* **TASK DIRECTIONS**
Counting the line with "RbKCd2P2 (P-3m1), relaxed" as the last one, copy out the lines of the data exactly from the first onward.

AVAILABLE DATA section start

Relaxed structures: RbKCd2P2

In RbKCd2P2, every P atom was replaced by As or Sb. Each began in the structure of RbKCd2P2, and the atoms and the lattice relaxed within its symmetry.

RbKCd2P2 (P-3m1), relaxed in BEEF-vdW (VASP):
{"group": "P-3m1", "cell": {"a": 4.486, "c": 10.54}, "sites": [["Cd", "2d", "1/3", "2/3", 0.2604], ["K", "1b", 0, 0, 0.5], ["P", "2d", "1/3", "2/3", 0.7415], ["Rb", "1a", 0, 0, 0]]}

RbKCd2As2 (P-3m1), relaxed in r2SCAN (VASP):
{"group": "P-3m1", "cell": {"a": 4.551, "c": 10.378}, "sites": [["As", "2d", "1/3", "2/3", 0.7415], ["Cd", "2d", "1/3", "2/3", 0.2611], ["K", "1b", 0, 0, 0.5], ["Rb", "1a", 0, 0, 0]]}

RbKCd2As2 (P-3m1), relaxed in BEEF-vdW (VASP):
{"group": "P-3m1", "cell": {"a": 4.66, "c": 10.666}, "sites": [["As", "2d", "1/3", "2/3", 0.7423], ["Cd", "2d", "1/3", "2/3", 0.2616], ["K", "1b", 0, 0, 0.5], ["Rb", "1a", 0, 0, 0]]}

RbKCd2Sb2 (P-3m1), relaxed in PBEsol (VASP):
{"group": "P-3m1", "cell": {"a": 4.799, "c": 10.513}, "sites": [["Cd", "2d", "1/3", "2/3", 0.2629], ["K", "1b", 0, 0, 0.5], ["Rb", "1a", 0, 0, 0], ["Sb", "2d", "1/3", "2/3", 0.7429]]}

RbKCd2Sb2 (P-3m1), relaxed in BEEF-vdW (VASP):
{"group": "P-3m1", "cell": {"a": 4.954, "c": 10.867}, "sites": [["Cd", "2d", "1/3", "2/3", 0.2661], ["K", "1b", 0, 0, 0.5], ["Rb", "1a", 0, 0, 0], ["Sb", "2d", "1/3", "2/3", 0.7432]]}

RbKCd2As2 (P-3m1), held on the lattice of RbKCd2P2, relaxed in r2SCAN (VASP):
{"group": "P-3m1", "cell": {"a": 4.409, "c": 10.303}, "sites": [["As", "2d", "1/3", "2/3", 0.7417], ["Cd", "2d", "1/3", "2/3", 0.2614], ["K", "1b", 0, 0, 0.5], ["Rb", "1a", 0, 0, 0]]}

RbKCd2As2 (P-3m1), held on the lattice of RbKCd2P2, relaxed in PBEsol (VASP):
{"group": "P-3m1", "cell": {"a": 4.372, "c": 10.231}, "sites": [["As", "2d", "1/3", "2/3", 0.7431], ["Cd", "2d", "1/3", "2/3", 0.2609], ["K", "1b", 0, 0, 0.5], ["Rb", "1a", 0, 0, 0]]}

RbKCd2As2 (P-3m1), held on the lattice of RbKCd2P2, relaxed in BEEF-vdW (VASP):
{"group": "P-3m1", "cell": {"a": 4.486, "c": 10.539}, "sites": [["As", "2d", "1/3", "2/3", 0.7432], ["Cd", "2d", "1/3", "2/3", 0.262], ["K", "1b", 0, 0, 0.5], ["Rb", "1a", 0, 0, 0]]}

AVAILABLE DATA section end

* **RESULT**
Relaxed structures: RbKCd2P2

In RbKCd2P2, every P atom was replaced by As or Sb. Each began in the structure of RbKCd2P2, and the atoms and the lattice relaxed within its symmetry.

RbKCd2P2 (P-3m1), relaxed in BEEF-vdW (VASP):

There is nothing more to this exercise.